## Excerpted text
This tutorial will describe how to set up high-performance simulation using a TFF runtime deployed on Kubernetes.
For demonstrative purposes, we'll use the TFF simulation for image classification from the tutorial, Federated Learning for Image Classification, but we'll run it against a multi-machine setup consisting of two TFF workers running in Kubernetes. We'll use the same EMNIST dataset for training, but split into two partitions, one for each TFF worker.
This tutorial refers to the following Google Cloud services,
- GKE to create the Kubernetes cluster, but all the steps after the cluster is created can be used with any Kubernetes installation.
- Filestore to serve the training data, but works with any storage medium that can be mounted as a Kubernetes persistent volume.
View on TensorFlow.org | Run in Google Colab | View source on GitHub | Download notebook |
Launch the TFF Workers on Kubernetes
Package TFF Worker Binary
worker_service.py contains the source code for our custom TFF worker. It runs a simulation server with custom logic for loading a dataset partition and sampling from it for each round of federated learning. (To learn more, see Loading Remote Data in TFF.)
We're going to deploy our TFF worker as a containerized application on Kubernetes. Lets start by building a Docker image. Using this Dockerfile, we can package the code by running,
$ WORKER_IMAGE=tff-worker-service:latest
$ docker build --tag $WORKER_IMAGE --file "./Dockerfile" .

## The task
According to the tutorial on high-performance TFF simulation with Kubernetes, which file contains the source code for the custom TFF worker?

## Dataset entries
# The statistical mechanics of Ge2Bi3Sb3F32

The nominal charges in Ge2Bi3Sb3F32 are Ge +4, Bi +3, Sb +5 and F -1. This works out the orderings within each of its polymorphs, which polymorph is lowest at each temperature, and whether it would split into other compounds. These energies come from a learned interatomic potential, not from DFT, and are for static structures at zero pressure. Heights are in meV per atom above the lowest state that the search found. A structure is given by its space group, its conventional cell in Å and degrees, and one atom of each site, with its Wyckoff position and fractional coordinates. Wave vectors and meshes refer to the primitive cell that was calculated, which isn't always the one printed. An atom's neighbours are those within 1.2 times the distance of its nearest, with each distance scaled by the two atoms' covalent radii, and any within the sum of those radii.

## Exchanges

The energy in eV to exchange two atoms and relax, from the cheapest to the dearest exchange tried:
In S1, in a cell of 40 atoms: Ge with Sb, 0.38 to 0.55; Ge with Bi, 5.46 to 5.60; Sb with Bi, 3.99 to 4.21.
In S2, in a cell of 40 atoms: Ge with Sb, 0.38 to 0.75; Ge with Bi, 5.68 to 5.91; Sb with Bi, 3.93 to 4.15.
In S3, in a cell of 40 atoms: Ge with Sb, 0.16 to 0.64; Ge with Bi, 5.30 to 5.77; Sb with Bi, 3.91 to 4.09.

## Framework F1

Framework F1 was taken from state S1. In its cell of 40 atoms, Ge and Sb share sites, which gives 10 arrangements. With the shared sites taken as alike it has space group P1, and 1 symmetry operations map the cell on itself. Symmetry leaves 10 distinct ones, and all were relaxed.

As a test, six supercells were drawn from the harmonic phonons' own distribution of displacements, with zero-point motion. This is the rms force that the harmonic constants miss in them, as a share of the whole, at the first of 100, 300 and 600 K where it passes 40%. The test's supercell is smaller than the phonons', and has harmonic constants of its own. A large share need not shift an element's mean frequency much.

| T (K) | All atoms of S12 | O | Ca | Ti | V |
| --- | --- | --- | --- | --- | --- |
| 600 | 37% | 38% | 50% | 48% | 32% |

No bar covers anharmonicity beyond the quasi-harmonic level or the functional's error. The test against DFT enters only as overall ratios of the forces in a fixed cell, and strains nothing, so the potential's error can be far over these bars, most of all in the bulk modulus. With the force constants interpolated between the supercell's own wave vectors, S12 has imaginary modes down to 0.71i THz, which are left out of any sum that meets them. At q = (2/11, 0, 1/11) in the conventional cell's reciprocal axes, interpolation gives 0.71i THz, and a supercell that holds that wave vector gives 0.63 THz. So that mode is an artefact of the interpolation. False softness tends to overstate the atoms' thermal motion, and makes other values that hang on the lowest modes less sure. For Ca in S12 50% of the rms force isn't harmonic at 600 K, so that element's motion is rough from there. No separate long-range electric term is added to the phonons, so the splitting of longitudinal from transverse optical modes is missing at Γ and rough near it. Values above room temperature assume that the phase survives.

# Inelastic neutron scattering: NaB4SbF16, polymorph S2

The nominal charges in NaB4SbF16 are Na +1, B +3, Sb +3 and F -1.

Inelastic neutron scattering of polymorph S2: peaks of a powder's coherent one-phonon spectrum at 20 K, from the learned potential's phonons, averaged over Q from 2 to 10 1/Å
Polymorph S2's values are those of ordering S2 (P1, 44 atoms) alone. It stands for 100% of the weight at 300 K, which is its own and that of any other orderings that weren't calculated and are assigned to it. It is periodic, so disorder among the sites isn't included.
A peak is a bin, 1.29 meV wide, that stands over three combined standard errors above the dip between it and any higher one. The search starts after the first bin that lies wholly above 0.1 THz, and at most the ten highest are listed.
| Energy (meV) | THz | S (fm² per meV and atom) | Standard error of S over ten batches of directions |
| --- | --- | --- | --- |
| 4.5 | 1.09 | 0.3105 | ±0.0068 |
| 17.5 | 4.22 | 0.1023 | ±0.0013 |
| 27.8 | 6.72 | 0.0471 | ±0.0007 |
| 34.3 | 8.29 | 0.0346 | ±0.0009 |
| 36.9 | 8.91 | 0.0218 | ±0.0002 |
| 45.9 | 11.10 | 0.0371 | ±0.0004 |
| 58.9 | 14.23 | 0.0208 | ±0.0003 |
| 64.0 | 15.48 | 0.0350 | ±0.0004 |
| 69.2 | 16.73 | 0.0211 | ±0.0003 |
| 71.8 | 17.36 | 0.0160 | ±0.0005 |

Limits and warnings
The bars cover the sampling alone. Incoherent scattering, absorption, scattering by several phonons and the modes' widths are left out, as is which Q and E an instrument can reach.
With the force constants interpolated between the supercell's own wave vectors, S2 has imaginary modes down to 0.14i THz, which are left out of any sum that meets them. At q = (1/2, 0, 1/2) in the conventional cell's reciprocal axes, interpolation gives 0.14i THz, and a supercell that holds that wave vector gives 0.21 THz. So that mode is an artefact of the interpolation.
In S2 56% of the rms force at 300 K isn't harmonic, so its values at that temperature and above are rough.
For Na in S2 41% of the rms force isn't harmonic at 100 K, so that element's motion is rough from there.
No separate long-range electric term is added to the phonons, so the splitting of longitudinal from transverse optical modes is missing at Γ and rough near it.
Neutrons are strongly absorbed by natural B, and that absorption is left out.

Wall time and hardware
The phonons, the pair distributions and the neutron spectra together, in the learned potential, for S2 (44 atoms in the cell): 86 s on one H100 and 20 CPU cores, both shared with up to five other calculations.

## Output for this task
worker_service.py